Scaling with Replicates and Parallelism

Crystallize separates how many times an experiment runs (replicates) from how those runs execute (serial, threaded, async, or multi-process). This tutorial shows how to tune both knobs and understand the trade-offs.

Replicates drive statistical power. Increase them when verifiers need more samples.

result = experiment.run(replicates=32)
len(result.metrics.baseline.metrics["total"]) # → 32
  • Replicates apply to the baseline and every active treatment.
  • You can override the default replicates on the experiment (Experiment(..., replicates=16)) and still pass a different value for a single run.
  • Provenance captures the replicate count (result.provenance["replicates"]).
from crystallize import SerialExecution, ParallelExecution, AsyncExecution
Experiment(
datasource=fetch_numbers(),
pipeline=Pipeline([...]),
plugins=[ParallelExecution(max_workers=4, executor_type="process")],
)
PluginUse when…Notes
SerialExecutionYou want deterministic, single-threaded execution (default fallback).No configuration required.
ParallelExecutionSteps are CPU-bound or you need multiple processes/threads per replicate.executor_type="process" bypasses the GIL; "thread" suits IO work.
AsyncExecutionPipeline steps are async functions (e.g., HTTP calls) and you want an event loop per experiment.Step factories can be async def; Crystallize awaits them automatically.

Implementation details:

  • ParallelExecution delegates to concurrent.futures. Whatever you pass must be picklable when using processes.
  • The CLI exposes an execution strategy picker for DAGs. Within the TUI run screen the top bar displays the current strategy (resume for cached, rerun when caching disabled).
  • If a plugin implements run_experiment_loop, the default serial loop is bypassed. Extras (RayExecution) use this hook to distribute replicates across a Ray cluster.
experiment = (
Experiment.builder("scaling_demo")
.datasource(fetch_numbers())
.add_step(add_delta())
.add_step(expensive_step()) # imagine this takes ~1s
.plugins([ParallelExecution(max_workers=8, executor_type="process")])
.treatments([boost_total()])
.replicates(40)
.build()
)
experiment.run()

Tips:

  • Start with max_workers equal to the number of logical cores for CPU-bound work. Measure first; some workloads saturate earlier.
  • Use the CLI summary tab to check elapsed time per replicate.
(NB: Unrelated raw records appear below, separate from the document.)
Estimates, from a fitted model

# ML-estimated index of refraction; ML-estimated forbidden gap [eV]
GaFeLiF6 is 1.45 4.4
OH4HgCl3 is 1.69 4.2
MgClF is 1.56 8.7
NiH2Se2 (P-3m1) is 2.91 1.2
MgSr2As2H4O10 is 1.68 5.4
ZnRbB3Cl12 is 1.59 6.3
Y3Yb5O12 (I2_12_12_1) is 1.89 4.6
K0.05Cs0.95Cl is 1.62 8.0
Mg2H3O3Cl is 1.56 6.8
Ba2NdCoO5 is 2.07 1.6
K0.91Li0.09FeSe2O8 is 1.79 2.4
CaSnBi0.02B1.98O6 is 1.77 5.0
Ca10S25P6 (P-6) is 2.15 3.2
Cs3GdCl6 is 1.57 5.8
As2H10I2O9 is 1.67 3.8
Ba2NbOCl6 is 1.84 1.6
CrMgH14O11 is 1.60 3.6
Sn0.73Pb0.27Br2 is 2.42 3.1
CaTl2Se1.75S0.25O8 is 1.80 4.3
Pt3AlKCs6I22 is 2.53 1.3
Pb0.6Ba0.4F2 is 1.67 5.4
FeH8F2O4 is 1.49 3.7
Gd0.99La0.01LuO3 is 2.04 5.8
Ca0.6Mg1.4Ge (Fm-3m) is 4.50 0.68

# Estimates from a network trained on simulations for real and hypothetical materials (not simulated directly)

With ML-r²SCAN, we obtain for Ag3Ga2 in Fdd2 an interband ε2 (3 eV) of 9.4.
Calculations on PrHfGaGe3 in No. 38 with ML-r²SCAN yield an interband ε2 (3 eV) of 18.6.
Calculations on Pd3Co2B in Cmmm with ML-r²SCAN yield an interband ε2 (3 eV) of 11.9.
Calculations on Sc2TiPt5 in No. 55 with ML-r²SCAN yield an interband ε2 (3 eV) of 17.4.
Calculations on V2Ni5Rh2 in No. 25 with ML-r²SCAN yield an interband ε2 (3 eV) of 22.8.
Calculations on CuS2Co in I4/mmm with ML-r2SCAN+rVV10 yield an interband ε2 (3 eV) of 7.68.
Calculations on Ca2YSn2 in No. 12 with ML-r²SCAN yield an interband ε2 (3 eV) of 11.6.
Calculations on La4CdF2S in P2/m with ML-r2SCAN+rVV10 yield an interband ε2 (3 eV) of 4.62.
Calculations on YTi8Ge2Te18Se in No. 216 with ML-r²SCAN yield an interband ε2 (3 eV) of 11.1.
Calculations on CuMoTa2S4 in No. 164 with ML-r²SCAN yield an interband ε2 (3 eV) of 11.8.
With ML-r²SCAN, we obtain for SrLa2Mg in No. 71 an interband ε2 (3 eV) of 6.49.
With ML-r²SCAN, we obtain for YZnFe2C in P4/mmm an interband ε2 (3 eV) of 12.2.
Calculations on Ca3AsO in No. 63 with ML-r2SCAN+rVV10 yield an interband ε2 (3 eV) of 4.41.
Calculations on LaZr2Tl6Ag3 in No. 65 with ML-r²SCAN yield an interband ε2 (3 eV) of 15.0.
With ML-r2SCAN+rVV10, we obtain for Y8SnSbAs5PS4 in No. 166 an interband ε2 (3 eV) of 8.5.
With ML-r2SCAN+rVV10, we obtain for La4CdTe2O in No. 10 an interband ε2 (3 eV) of 5.74.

When caching is on, avoided steps appear with a lock icon.
  • For stochastic steps, consider disabling caching (l in the run screen) so reruns do not reuse stale outputs.
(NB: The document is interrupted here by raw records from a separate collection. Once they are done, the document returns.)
Formula; Symmetry; System; Functional; Remark; Result
amorphous Al₀.₉Si₀.₁O₁.₅₅ deposited on ML MoTe₂; -; -; ML-r2SCAN with hybrid band edges; "a learned potential made the glass; this method failed a lab check"; electron barrier 1.54 eV
BN (110) (F4̄3m)/MgV₂O₆ (001) (C2/m); -; -; ML-r2SCAN+rVV10; this method failed a lab check; work of separation 1.07 J/m²
glassy Se₃₆Ge₃₅Si₂₂Ga₇; -; -; ML-r2SCAN+D3; a learned potential made the glass; formation energy -0.14 eV/atom
LaReO₄F₂; P2₁/c, no. 14; -; ML-r2SCAN+D4; -; predicted band gap 3.92 eV
Mg₂InAsN₄; Pmn2₁, no. 31; -; ML-r²SCAN; -; bulk modulus 144 GPa
Na₂In₂SeS₃; C2, no. 5; sulfur vacancy defect (Vac_S), at the allowed chemical potentials that minimize its formation energy; ML-r2SCAN with HSE06 band edges; further charges may be stable; formation energy with Fermi level in mid gap 1.18 eV
stack with a mixed oxide of rubidium (75%) and lanthanum (25%) between amorphous SiO₂ and amorphous HfO₂; -; -; ML-r²SCAN; "a learned potential made the glass; this method failed a lab check; the HfO2 is largely crystalline"; threshold shift -1.813 V
ZnP₆ON₁₀; C2/m, no. 12; native oxygen interstitial (Oᵢ); ML-r2SCAN with HSE06 band edges; further charges may be stable; transition level above valence band (0/-1) 2.59 eV
RbBr (100) (Fm3̄m)/SrBr₂ (001) (P4/n) stack; -; -; ML-r2SCAN+rVV10 with HSE06 band edges; -; valence offset (film less substrate) -0.30 eV
Zn₂Al; P3̄m1, no. 164; single Al ↔ Zn site swap, charge: 0; ML-r²SCAN; -; energy to exchange two nearby atoms 0.06 eV
CaBe₂O₃; Pnma, no. 62; -; ML-r²SCAN; -; mean lattice thermal conductivity with one isotope of each element at 300 K by the Boltzmann equation in r2SCAN 8.3 W/(m K)
antifluorite dicalcium germanide; -; -; ML-r²SCAN; without LO-TO splitting; top optical phonon 182 cm-1
Sc18Sb6Te3As3S2N4; Pmmn; -; ML-r²SCAN; -; bulk modulus 88 GPa
BaAl₂Si₄S₁₂ (100); P4/mcc, no. 124; -; ML-r2SCAN+rVV10; -; ionization energy 6.40 eV
Sr2O(CN2); R-3m; Pb on Sr's site; ML-HSE; further charges may be stable; transition level above valence band (0/-1) 4.38 eV
YAlSe3; Cmc21; (010) surface; ML-r2SCAN+rVV10; -; surface energy 0.12 J/m2
interface of InP with AlAs on Si₀.₂₅Ge₀.₇₅(001); -; -; ML-HSE06 + SOC; this method failed a lab check; electron barrier from the first layer into the second 0.25 eV
calcium metavanadate (CaV₂O₆); C2/m, no. 12; molybdenum incorporated on the vanadium sublattice (Mo_V); ML-DD-RSH-CAM; further charges may be stable; transition level above valence band (+1/0) 4.01 eV
TiRu contact on diamond (111); -; -; ML-r2SCAN with HSE06 band edges; this method failed a lab check; electron barrier 4.14 eV
Ge₃Te₂S; P3̄m1, no. 164; -; ML-r2SCAN+rVV10; -; energy of formation -0.05 eV/atom
BaMgGe₂O₆ (0001); P6₃/mcm, no. 193; -; ML-r²SCAN; -; ionization energy 3.68 eV
IrZn; P4/mmm; (101) surface; ML-r²SCAN; -; surface energy 1.87 J/m2
MgCdTe₂; Pmn2₁, no. 31; lithium incorporated on the magnesium sublattice (Li_Mg), at the allowed chemical potentials that minimize its formation energy; ML-r2SCAN+rVV10 with HSE06 band edges; further charges may be stable; formation energy with Fermi level in mid gap 0.11 eV
EuY2Sn5Au; Imm2; -; ML-r²SCAN; -; plasma frequency 2.73 eV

Async steps are declared the same way; the decorator adds an __acall__ coroutine behind the scenes.

@pipeline_step()
async def fetch_remote(data: dict, ctx: FrozenContext):
async with httpx.AsyncClient() as client:
resp = await client.get(data["url"])
return resp.json()
experiment = (
Experiment.builder("async_demo")
.datasource(fetch_urls())
.add_step(fetch_remote())
.plugins([AsyncExecution()])
.replicates(5)
.build()
)

AsyncExecution spins up an event loop per experiment, awaits each step, and still supports plugins (hooks run around await boundaries).
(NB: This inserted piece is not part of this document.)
# A fitted model's guesses for materials that may not exist (not first-principles results)

ML-r2SCAN meta-GGA predicts that rhombohedral Th2GeC in R-3m has a DOS(EF) of 0.332 per eV per atom. ML-r2SCAN shifted to the HSE06 gap predicts that monoclinic RbSbMo2O8 in P2_1/c has a direct optical absorption onset E_onset at 10 μm⁻¹ of 4.11 eV. ML-r2SCAN meta-GGA gives rhombohedral La6Mg3In4Br2 in R3m a mass density of 5.51 g/cc. ML-r2SCAN meta-GGA gives orthorhombic CoZnPt in Cmcm a logarithmic volume derivative of the magnetic moment of 0.51. ML-r2SCAN meta-GGA predicts that monoclinic Sr2PdAu in P2_1/m has an interband ε2 at 1.25 eV of 13.9. ML-r2SCAN meta-GGA gives cubic CoPd3Cu4 in Im-3m a magnetic moment of 0.041 μ_B/atom. ML-r2SCAN meta-GGA gives rhombohedral Y2NiZn3 in R-3m a width of the photon-energy range with hyperbolic dispersion of 0.000 eV. ML-r2SCAN meta-GGA gives Y3Ge6N11 in P4bm a C44 of 61.3 GPa. ML-r2SCAN meta-GGA predicts that Ti3RuIr in C2/m has a cohesive energy per atom of 6.26 eV per atom. ML-r2SCAN meta-GGA gives monoclinic KNaYF5 in P2_1/c an electron polaron coupling constant α of 4.6. ML-r2SCAN+rVV10 gives trigonal Y2H2BrCl3 in P3m1 an n-type DOS effective mass of 5.7 m₀. ML-r2SCAN shifted to the HSE06 gap predicts that trigonal Ce2SbNO in P3m1 has a direct optical absorption onset E_onset at 10 μm⁻¹ of 0.80 eV. ML-r2SCAN+rVV10 gives triclinic Pa2MoSe6 in P-1 an amorphous limit of the lattice thermal conductivity of 0.438 W/m-K. ML-r2SCAN meta-GGA gives Y9Ti3In4Sn8 in R-3 a resistivity–mean free path product along the best axis of 41.8 ×10⁻¹⁶ Ω m². ML-r2SCAN+rVV10 predicts that CrB-type TaB(101) with an Au(111) overlayer (remark: this method failed a lab check) has a min(W_sep, 2γ_metal) of 2.42 J/m^2. ML-r2SCAN meta-GGA gives monoclinic CaAg3Au2 in C2/m a bare intraband plasma frequency ħω_p of 5.11 eV.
compound; space group; theory; E_coh per atom [eV/atom]
Zn6Sn5Bi; No. 11; ML-DFT (r2SCAN); 2.12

  • The run screen shows replicate progress, ETA (computed via an exponential moving average), and per-step state.
  • l toggles caching, which also flips the experiment’s strategy between "resume" and "rerun".
  • Treatment toggles persist so you can benchmark multiple strategies back-to-back without editing YAML.
  • Pickling errors with ParallelExecution(executor_type="process"): ensure pipeline steps and datasources are top-level callables or decorated factories. Use resource_factory for objects that cannot be pickled directly.
  • No speedup: If your steps are IO-bound, switch to executor_type="thread" or AsyncExecution. If they are extremely short, the overhead of parallelism may dominate.
  • Shared state: Remember the context is immutable. Store shared caches via resource_factory or attach them to a plugin; never mutate module-level globals during parallel runs.